The task of evaluating the programs went to the Voinovich School of Leadership and Public Affairs, which also received grant funding. Dr. Holly Raffle, the Voinovich School associate professor who will lead the evaluation, believes the School was chosen for the project because of its strong track record with what she called “developmental evaluation” — the ability to use an evaluation to change the evaluated program or system in real time.

“The state has this really amazing idea and they want to diffuse it, and they think, ‘Who’s going to help us get there?’” Raffle said. “Well, we embrace that idea of developmental evaluation; we embrace communities, we listen to folks, and we’re okay with uncertainty. I think the state knows we’re a strong partner.”

The Voinovich School has partnered with the Pacific Institute for Research and Evaluation (PIRE) to evaluate the success of the CLFC curriculum. The Voinovich School will assess the implementation of the CLFC curriculum as carried out by various individual organizations, while PIRE will assess the overall success of the curriculum in affecting positive change for families.

Aimed at youth ages 9 to 17 and their families, the CLFC curriculum focuses on social skills, refusal skills, and alcohol and drug awareness that help children build defenses against the challenges they face.
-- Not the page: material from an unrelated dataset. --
First-principles data

hydroxylated (0001) surface of wurtzite-type ZnO, bearing 5.6 bridging OH groups per square nanometre, reaction O-ZnEt* + O3 → O-Zn(OOOEt)* (oxidant's insertion; following O-H* + ZnEt2 → O-ZnEt* + C2H6; the grafted Zn is bonded to one O and one OH of the surface), 1.08 nm² cell | r²SCAN+rVV10 (remark: an electron probably moves on adsorption; its electronic state is in doubt; the polar slab has an unscreened field; the surface has already gained unpaired spins) | zero-point correction to the activation barrier (from the adsorbed state): -0.05 eV | zero-point correction to the adsorption energy before reaction: 0.03 eV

At the same time, parents and other caring adults receive training in family management, parenting skills and communication.

“If we do a program that the adults engage in we’re going to see better outcomes for kids,” Raffle said. “You can do a lot of work with young people, utilizing programs to strengthen their lives and to help them become more resilient—but if they’re going back to an environment that’s not nurturing them, then some of it breaks down and erodes.”
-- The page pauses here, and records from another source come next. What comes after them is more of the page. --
rev-vdW-DF2 run on Si-terminated Mo₃Si(110) with one Si atom in the surface plane replaced by Ag finished: height of the silver atom over the uppermost atoms of the pristine surface = 0.45 Å, distance of Ag from the ideal lattice position = 0.48 Å, d_min(Ag–Mo) = 2.85 Å, QTAIM charge of Ag = -0.32 e, maximum displacement of the host atoms = 0.17 Å
rev-vdW-DF2 run on Ag substituting for one Ir atom in the outermost plane of stepped Ir(211) finished: height of the silver atom over the uppermost atoms of the pristine surface = 0.31 Å, distance of Ag from the ideal lattice position = 0.32 Å, d_min(Ag–Ir) = 2.84 Å, QTAIM charge of Ag = 0.12 e, maximum displacement of the host atoms = 0.09 Å
rev-vdW-DF2 run on single Ag_Si defect 2.5 Å beneath the Si-terminated t-WSi₂(112) surface finished: height of the silver atom over the uppermost atoms of the pristine surface = -2.43 Å, distance of Ag from the ideal lattice position = 0.12 Å, d_min(Ag–Si) = 2.47 Å, d_min(Ag–W) = 2.72 Å, QTAIM charge of Ag = -0.44 e, maximum displacement of the host atoms = 0.50 Å
rev-vdW-DF2 run on one Ag-for-Si substitution 4.5 Å deep in CoSi₂(111) with Si termination finished: height of the silver atom over the uppermost atoms of the pristine surface = -4.50 Å, distance of Ag from the ideal lattice position = 0.04 Å, d_min(Ag–Co) = 2.43 Å, d_min(Ag–Si) = 2.72 Å, QTAIM charge of Ag = -0.16 e, maximum displacement of the host atoms = 0.15 Å
rev-vdW-DF2 run on Ag in place of one Si atom 3.5 Å below the Ni-terminated δ-Ni2Si(100) surface, axes b < a < c finished: height of the silver atom over the uppermost atoms of the pristine surface = -3.64 Å, distance of Ag from the ideal lattice position = 0.12 Å, d_min(Ag–Ni) = 2.44 Å, d_min(Ag–Si) = 2.94 Å, QTAIM charge of Ag = -0.18 e, maximum displacement of the host atoms = 0.20 Å
rev-vdW-DF2 run on substitutional silver impurity on a host site 4.5 Å below the stepped (211) face of rhodium finished: height of the silver atom over the uppermost atoms of the pristine surface = -4.53 Å, distance of Ag from the ideal lattice position = 0.01 Å, d_min(Ag–Rh) = 2.72 Å, QTAIM charge of Ag = 0.03 e, maximum displacement of the host atoms = 0.06 Å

Task: estimate the DFT (r2SCAN) result for MoFe3Co (space group P1) (remark: doubtful: the cell and its end members may not have kept one structure).
Answer: formation energy referenced to the I4/m phases of MoFe4 and MoCo4 -41.47 meV per atom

However, carrying out the evaluation will not simply be smooth sailing. Raffle identified significant obstacles standing in the School’s path. For instance, it might be difficult to encourage parents to volunteer for the program. However, she said this could be much easier if the curriculum is integrated into support systems that are already in place for those released from jail. Finding existing organizations willing to implement this program will be another obstacle, however.

“The data shows that implementing this curriculum is worthwhile, but someone at the local level has to want to implement it,” Raffle said, “So how do we embed this into a system that already exists, and how do we help a system that’s already existing to embrace a new innovation?”

Raffle said answering that question will be among the School’s first tasks.

This project is particularly meaningful for Raffle as it builds upon her previous prevention work. “A lot of our projects have focused on substance abuse among 18- to 25-year-olds, and the project we’re currently working on is with kids 12 to 25,” Raffle said. “We’re trying to figure out how we can work with communities to face the problems that they’re having, ultimately to create nurturing environments for Ohio’s children.”